Bruce McDuffee: This is challenging, because you know as well as I do, Adam, a lot of manufacturing companies have a long history, maybe 50, 80 years where sales rules. There’s also, on top of that, many times with manufacturers, there’s an internal cultural perception that marketing is setting up trade shows and placing adds, and maybe editing the webpages. To marketers I talk to, and manufacturing, they know, they get it, everything we’ve been saying, but to get over that hurdle is so important. I want to emphasize to that audience, you’ve got to get that alignment, like Adam was saying. You’ve got to show them how powerful marketing can be. Any tips on how they could do that, Adam? I mean, how does a marketer get over that hurdle?

 

Adam Robinson: Be explicit in your intentions, and clearly state that I am here as a marketer, to support your mission of being successful. I am completely bought in to your sales approach. Any good sales manager today, I think, would say, “Hey, my goal is to further the sales process, and I need collateral sometimes to do that,” or “I need something that I can share to them that will make them think,” or “Gosh, I have not been able to reengage this prospect. They’re just not returning my calls. They’re not returning my emails.” I go, “Hey, have you tried sending them this blog post instead of, “I haven’t heard from you lately,” or leaving the 14th voicemail.

 

Sales is going from a tactical approach, just like marketing was for a while, to a very strategic, nuanced approach that requires a lot of context. When you create content, and you can point to thought leadership pieces, or that somebody picked up your publication, then that empowers sales to be more successful. My sales manager always calls me Oz, right? Like the Wizard of Oz. I’m the man behind the curtain for him, because I don’t want to be the superstar. I think marketers, for a really long time, have tried to be the superstar, but we aren’t. I think we’re the fuel that powers the engine of sales.

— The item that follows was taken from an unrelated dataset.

Simulation summary

formula  space group  theory  theoretical density [g/cc]  E_hull (compound itself excluded from the hull) [meV/atom]  E_coh [eV/atom]  Fermi-level density of states [per eV per atom]
tetragonal Ba₅Si₃  I4/mcm  DFT (PBE)  4.28  13  3.24  0.47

The more aligned you are to be explicit with your vision and your mission, that it’s just … We’re just a part of their successful, then I think you get that buy-in.

 

Bruce McDuffee: Good. I think that’s great advice. Let’s talk about a real life example, Adam. Can you share with our audience a real life example where you were able to get a company into a position to take advantage of … with their agility, to take advantage of this type of strategy and these types of tactics?

 

Adam Robinson: Yeah. I’ve helped a lot of companies breakthrough where … I think when I do help companies, they never want to stop, because they may have had hesitations at first of putting themselves out there. For example, I had this client back in the day that I still keep in touch with called, [“Cubbington 00:22:03] Aircraft.” They sold turbine aircraft engines, and maintained turbine aircraft engines a specific engine made by Pratt & Whitney called, “The PT6A.” It powers a lot of turboprop engines. They also serviced the agriculture aviation market, and they did the old [Warbird 00:22:21] Radial engines, as well, the R-985, and the R-1340. They were looking to reach pilots who piloted those aircrafts and needed that engine maintained, of if they wanted to buy a new engine, they could sell that, and they needed to reach fleet managers.

 

There are a number of competitors in this space, but I think a lot of those engine guys, they’re kind of like … Think of a car shop. Imagine a car shop sitting there going, “All right, guys. We know this social media and this content is pretty important for us to do, but we have no idea how to do it.” With them, we knew that they wanted to reach these pilots, and what we’ve found in our research is that these pilots have been asking people around the company … They’re very social in nature by what they do. Pilots love talking shot to each other about airplanes. They love showing pictures of each other, and so we’ve developed a strategy. It was very image-oriented, and we got them on Instagram … There are 139 aircraft that had these engines that they support. Therefore, we said, “Okay, if the pilots care about the aircraft, but they are powered by these engines, if they’re pilots of these aircraft, then they’re going to need somebody to help them with the engines in order to keep it flying.”

 

We said, “All right. We could sit here and talk about how to fix an engine, the ins and outs of the details of the engine, but at the end of the day, pilots might know about that. When you take your car in to get fixed, do you want to sit there and have your mechanic talk about how he fixed the engine, or do you want him to talk about maybe what you care about, and that he got the engine fixed?” All you care about is getting the engine fixed. You don’t really care about the ins and outs of how it happened.

 

A lot of companies, they want to talk about how you do things. There’s some aspect to that, but if that’s all you’re talking about, your audience is going to tune out. We started talking about the aircraft. We shared images of the aircraft. We talked about the history of those aircraft, but we always mentioned, “Oh yeah, they’re powered by these engines. Oh yeah …” at the end, with a call-to-action of any piece of content. “Book an appointment, so we can take care of that engine for you.” We made it about the pilot community around those 139 aircraft. If you go on Instagram and you look up Cubbington Aircraft, they’re at almost 20,000 Instagram followers, they have people liking their post. When you Google search the history of any of those aircraft, guess who’s number one on Google?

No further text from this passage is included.